Her speech at Edinburgh University was one of the most significant developments in the home rule debate in recent years. It represented a major challenge to Prime Minister Gordon Brown, Chancellor Alistair Darling and other Scottish Labour MPs at Westminster, where there has been resistance to revisiting the powers set out in the 1998 Scotland Act and where the implications could be complex.

There was a reminder to her party of what happened to Tory support in Scotland when it stood against constitutional change, and she argued that Labour had won support when it had been "the party of ideas on the constitution".

She said that unless it developed an alternative to independence, there was a risk people would assume that was their only choice.

Ms Alexander, one of the architects of devolution as adviser to Donald Dewar, admitted the tax powers Holyrood has are the wrong ones. She said developments had to be secured alongside the rest of the UK, adding: "The Union needs to be a comfortable home for all its members."

She said the Constitutional Commission had to be independent and expert-led, to develop "a more balanced home rule package", possibly including some powers being returned to Westminster.

The speech was overshadowed by the controversy swirling around Ms Alexander over financial donations to her leadership campaign. But if she survives, it marks new territory for Scottish Labour and prepares the ground for a cross-party agreement between unionist parties.

That is scheduled to be sealed next week, when Labour uses its debating time at Holyrood to table a motion that would endorse the Constitutional Commission.

With the support of Tories and LibDems, and therefore assured of a majority, this will make it clear that it is to look at developments for Scotland within the UK, meaning the SNP will not support it.

In another St Andrew's Day speech, Tory leader Annabel Goldie backed the idea of an independently-chaired commission, saying the future of home rule "lies in making devolution deliver, not in forced divorce".

LibDem leader Nicol Stephen wrote to party activists arguing that Scotland could learn from Spain about the way forward for home rule, and said that there should be a "gutsy" approach to further reform.

SNP leader Alex Salmond said the moves in unionist parties towards more powers were part of the growing support for a referendum.

The unionist parties' proposal of a Constitutional Commission would be a similar model to the Scottish Constitutional Convention which paved the way towards devolution in the early 1990s.

Two months into her leadership, Ms Alexander's speech put the future of Scotland in historical perspective, arguing Labour's founder, Keir Hardie, was among those demanding home rule within the United Kingdom before there was significant support for independence.

Ms Alexander admitted the SNP "was not unimportant" to the home rule cause, but stressed that its electoral success in May was based on a promise not to move to independence without a further vote.

She said support for nationalists since 1967 had represented a Scottish "cry of dissent from an increasingly centralised British state".

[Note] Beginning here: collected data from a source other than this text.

Relaxed structures: CdGa2Se2Te2

One point defect at a time was put into CdGa2Se2Te2: Ga vacancy (site 2 of 2); F interstitial. The perfect cell has 35 atoms. Its lattice was held, and the atoms relaxed.

CdGa2Se2Te2 (P1), relaxed in r2SCAN+D3(BJ):
35
Lattice="2.8634 8.8647 -5.6843 8.8371 -3.1521 -5.6447 -8.9892 2.8696 -5.6557" pbc="T T T"
Cd 2.707 8.574 -16.972
Ga 2.889 5.735 -14.157
Se 4.226 4.174 -12.852
Te 1.322 7.446 -12.937
Se -1.729 10.185 -12.87
Ga -3.144 8.929 -11.353
Ga 2.811 2.918 -11.335
Cd -0.175 5.715 -11.309
Cd 5.76 5.71 -11.313
Se 1.489 4.28 -9.816
Se 7.425 4.275 -9.819
Se -4.466 10.291 -9.834
Te -1.776 1.383 -9.712
Te 4.159 1.378 -9.716
Te -1.795 7.389 -9.734
Te 4.14 7.384 -9.737
Ga 0.006 2.876 -8.494
Ga 5.942 2.87 -8.498
Ga -0.013 8.881 -8.516
Te 4.394 -1.424 -7.256
Te -7.496 4.593 -7.271
Te -1.561 4.587 -7.274
Te 4.375 4.582 -7.278
Se 1.344 1.315 -7.189
Se 7.279 1.31 -7.192
Se 1.325 7.321 -7.211
Ga -0.072 0.059 -5.672
Ga 5.864 0.054 -5.676
Ga -0.091 6.065 -5.694
Cd -3.058 2.856 -5.646
Cd 2.878 2.851 -5.65
Se -1.394 1.421 -4.153
Se 4.542 1.416 -4.157
Te 1.258 4.525 -4.075
Ga 3.06 0.011 -2.835

A neutral Ga vacancy (site 2 of 2) in CdGa2Se2Te2 (P1), 35-atom cell, spin-polarized, relaxed in r2SCAN:
34
Lattice="2.8912 8.9316 -5.7039 8.9116 -3.1854 -5.6847 -9.0687 2.8792 -5.69" pbc="T T T"
Ga 3.076 5.785 -14.105
Te 2.241 7.626 -12.332
Ga 2.788 2.84 -11.521
Cd -0.069 5.986 -11.5
Ga -3.178 9.036 -11.447
Cd 5.814 5.592 -11.348
Cd 11.724 5.729 -11.346
Se 1.461 4.296 -10.092
Te 3.857 7.077 -9.922
Te -1.806 7.474 -9.859
Se -4.492 10.377 -9.906
Te 4.152 1.361 -9.787
Se 7.472 4.234 -9.791
Te -1.769 1.394 -9.688
Ga 0.115 2.914 -8.617
Ga -0.076 9.052 -8.566
Ga 5.911 2.888 -8.491
Se 1.65 1.429 -7.537
Te -7.701 4.562 -7.381
Te 4.376 4.724 -7.357
Se -4.775 1.413 -7.307
Te -1.491 4.542 -7.258
Se -4.559 7.209 -7.292
Te 4.35 -1.456 -7.194
Se 1.215 7.436 -7.194
Se 7.27 1.417 -7.124
Cd -3.034 2.725 -5.66
Cd 2.8 2.963 -5.723
Ga -0.091 6.097 -5.662
Ga 5.872 0.026 -5.646
Se -1.465 1.305 -4.204
Se 4.393 1.361 -4.23
Te 1.345 4.679 -3.978
Ga 2.829 -0.065 -3.024

A neutral Ga vacancy (site 2 of 2) in CdGa2Se2Te2 (P1), 35-atom cell, spin-polarized, relaxed in PBEsol:
34
Lattice="2.8472 8.7889 -5.6802 8.7724 -3.1293 -5.6546 -8.9232 2.8361 -5.6581" pbc="T T T"
Ga 3.019 5.733 -14.02
Te 2.185 7.564 -12.242
Ga 2.765 2.791 -11.465
Cd -0.054 5.896 -11.439
Ga -3.124 8.91 -11.384
Cd 5.729 5.521 -11.31
Cd 11.547 5.658 -11.296
Se 1.481 4.258 -9.999
Te 3.781 6.897 -9.81
Te -1.816 7.305 -9.784
Se -4.389 10.28 -9.833
Te 4.087 1.292 -9.727
Se 7.394 4.246 -9.729
Te -1.779 1.34 -9.617
Ga 0.105 2.858 -8.55
Ga 5.827 2.862 -8.479
Ga -0.074 8.89 -8.531
Se 1.591 1.338 -7.463
Te 4.258 4.69 -7.351
Se -4.634 1.369 -7.274
Te -1.521 4.516 -7.258
Se -4.441 7.082 -7.287
Te 4.251 -1.388 -7.2
Se 1.248 7.287 -7.19
Se 7.211 1.387 -7.124
Cd 2.719 2.889 -5.701
Ga 5.784 0.047 -5.624
Cd -2.963 2.711 -5.624
Ga -0.092 6.008 -5.637
Se -1.392 1.234 -4.231
Se 4.337 1.382 -4.184
Te 1.301 4.574 -3.945
Ga 2.779 -0.092 -2.997
Te 1.306 1.688 -1.715

A neutral Ga vacancy (site 2 of 2) in CdGa2Se2Te2 (P1), 35-atom cell, spin-polarized, relaxed in r2SCAN+D3(BJ):
34
Lattice="2.8634 8.8647 -5.6843 8.8371 -3.1521 -5.6447 -8.9892 2.8696 -5.6557" pbc="T T T"
Ga 3.052 5.766 -14.024
Te 2.208 7.613 -12.276
Cd -0.061 5.953 -11.456
Ga 2.767 2.837 -11.446
Ga -3.156 8.979 -11.395
Cd 5.771 5.567 -11.277
Cd 11.627 5.687 -11.285
Se 1.457 4.291 -10.012
Te 3.811 7.05 -9.874
Te -1.801 7.412 -9.811
Se -4.437 10.328 -9.848
Te 4.114 1.347 -9.727
Se 7.428 4.241 -9.709
Te -1.769 1.376 -9.614
Ga 0.108 2.9 -8.556
Ga -0.068 8.985 -8.534
Ga 5.862 2.878 -8.441
Se 1.63 1.4 -7.487
Se -4.727 1.402 -7.281
Te -7.654 4.555 -7.343
Te 4.307 4.7 -7.329
Se -4.507 7.155 -7.263
Te 4.307 -1.426 -7.157
Te -1.505 4.533 -7.228
Se 1.218 7.362 -7.179
Se 7.227 1.393 -7.101
Cd 2.77 2.935 -5.685
Ga 5.829 0.033 -5.607
Cd -3.006 2.707 -5.636
Ga -0.096 6.062 -5.631
Se -1.424 1.308 -4.182
Se 4.379 1.38 -4.187
Te 1.317 4.637 -3.952
Ga 2.804 -0.049 -3.01

A neutral F interstitial in CdGa2Se2Te2 (P1), 35-atom cell, relaxed in r2SCAN:
36
Lattice="2.8912 8.9316 -5.7039 8.9116 -3.1854 -5.6847 -9.0687 2.8792 -5.69" pbc="T T T"
Ga 3.208 6.071 -13.922
Te 1.222 7.549 -12.993
Se 4.273 4.081 -12.901
F 4.326 7.134 -12.834
Ga -3.164 8.978 -11.504
Ga 2.822 2.902 -11.378
Cd 5.714 5.773 -11.377
Cd -0.207 5.766 -11.345
Se -4.518 10.396 -10.115
Se 1.487 4.292 -9.883
Se 7.443 4.251 -9.917
Te 4.18 1.312 -9.763
Te -1.726 1.389 -9.802
Te -1.834 7.482 -9.797
Te 4.164 7.456 -9.687
Ga 5.991 2.835 -8.58
Ga -0.005 8.947 -8.57
Ga 0.018 2.896 -8.512
Te 4.441 4.561 -7.353
Te -7.56 4.679 -7.353
Te 4.511 -1.473 -7.257
Se -4.624 1.353 -7.277
Te -1.574 4.603 -7.308
Se 1.285 7.336 -7.255
Se 7.373 1.33 -7.232
Se 1.34 1.352 -7.19
Cd 2.824 8.935 -5.823
Ga -0.083 0 -5.713
Ga 5.95 0.047 -5.72
Cd -3.084 2.85 -5.678
Cd 2.867 2.908 -5.664
Ga -0.1 6.043 -5.678
Se -1.406 1.414 -4.188
Se 4.578 1.414 -4.23
Te 1.456 4.699 -4.05
Ga 3.086 0.046 -2.867

A neutral F interstitial in CdGa2Se2Te2 (P1), 35-atom cell, relaxed in PBEsol:
36
Lattice="2.8472 8.7889 -5.6802 8.7724 -3.1293 -5.6546 -8.9232 2.8361 -5.6581" pbc="T T T"
Ga 3.106 5.966 -13.901
Te 1.119 7.48 -12.975
Se 4.253 4.005 -12.878
F 4.162 7.067 -12.732
Ga -3.101 8.842 -11.438
Ga 2.792 2.864 -11.328
Cd -0.204 5.678 -11.3
Cd 5.636 5.657 -11.32
Se -4.376 10.296 -10.011
Se 7.363 4.236 -9.833
Se 1.502 4.287 -9.821
Te -1.719 1.334 -9.725
Te 4.087 1.25 -9.69
Te -1.827 7.316 -9.718
Te 4.08 7.279 -9.622
Ga 5.9 2.787 -8.533
Ga 0.023 2.876 -8.47
Ga 0.016 8.805 -8.534
Se -4.491 1.303 -7.26
Te 4.331 4.522 -7.334
Te -7.485 4.633 -7.336
Te -1.592 4.576 -7.288
Te 4.384 -1.433 -7.248
Se 1.372 1.326 -7.183
Se 7.303 1.266 -7.222
Se 1.332 7.193 -7.24
Cd 2.809 8.79 -5.78
Ga -0.067 -0.031 -5.718
Ga 5.845 0.044 -5.692
Cd -3.018 2.804 -5.643
Cd 2.825 2.872 -5.624
Ga -0.083 5.959 -5.649
Se -1.336 1.423 -4.156
Se 4.534 1.437 -4.18
Te 1.393 4.58 -3.985
Ga 3.035 0.042 -2.842

A neutral F interstitial in CdGa2Se2Te2 (P1), 35-atom cell, relaxed in r2SCAN+D3(BJ):
36
Lattice="2.8634 8.8647 -5.6843 8.8371 -3.1521 -5.6447 -8.9892 2.8696 -5.6557" pbc="T T T"
Ga 3.156 6.032 -13.868
Se 4.25 4.05 -12.852
Te 1.179 7.527 -12.938
F 4.25 7.094 -12.746
Ga -3.134 8.929 -11.443
Ga 2.805 2.901 -11.313
Cd -0.201 5.733 -11.284
Cd 5.664 5.728 -11.317
Se -4.451 10.356 -10.042
Se 1.494 4.297 -9.815
Se 7.394 4.256 -9.846
Te 4.134 1.304 -9.699
Te -1.718 1.386 -9.737
Te -1.83 7.424 -9.74
Te 4.116 7.393 -9.63
Ga 5.943 2.824 -8.53
Ga 0.025 2.893 -8.461
Ga 0 8.889 -8.532
Te 4.384 4.543 -7.318
Te -1.576 4.591 -7.273
Te -7.512 4.666 -7.317
Te 4.452 -1.443 -7.217
Se -4.564 1.339 -7.248
Se 1.346 1.339 -7.162
Se 7.325 1.308 -7.207
Se 1.289 7.27 -7.236
Cd 2.81 8.861 -5.799
Ga -0.078 0.003 -5.683
Ga 5.897 0.058 -5.685
Ga -0.097 6.013 -5.651
Cd -3.05 2.831 -5.644
Cd 2.844 2.889 -5.625
Se -1.372 1.429 -4.15
Se 4.556 1.428 -4.188
Te 1.421 4.654 -4.018
Ga 3.062 0.051 -2.844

The speech argued devolution as it now existed was weakened because it was conceived as being forced on a reluctant Westminster government, rather than being negotiated.

It then focused on spending money, instead of considering how taxes could be levied. As a result, the tax allowing MSPs to vary basic rate income tax by 3p up or down was approved 10 years ago "at precisely the point at which many were realising elsewhere the need for a more sophisticated approach to taxation".

This was a speech that sought to move Labour away from scare stories about the break-up of Britain, making a more positive case for sharing resources, revenue and risks across the UK.

It will take time before Labour can reorient itself from its woes, but when it does, it should not underestimate the significance of the challenge Alexander set her Westminster comrades.

Plans for new powers Calls for an expert-led, independent Scottish Constitutional Commission. The second stage of devolution to be developed alongside other parts of the UK. The Treasury block grant should be replaced by new tax powers, assigned revenue from some taxes still controlled at Westminster, as well as a block grant to recognise additional needs in Scotland. More powers for Holyrood, such as welfare-to-work and road traffic law, with some powers passed back to Westminster, such as counter-terrorism and contingency planning. No mention of the commission's plan being put to a referendum.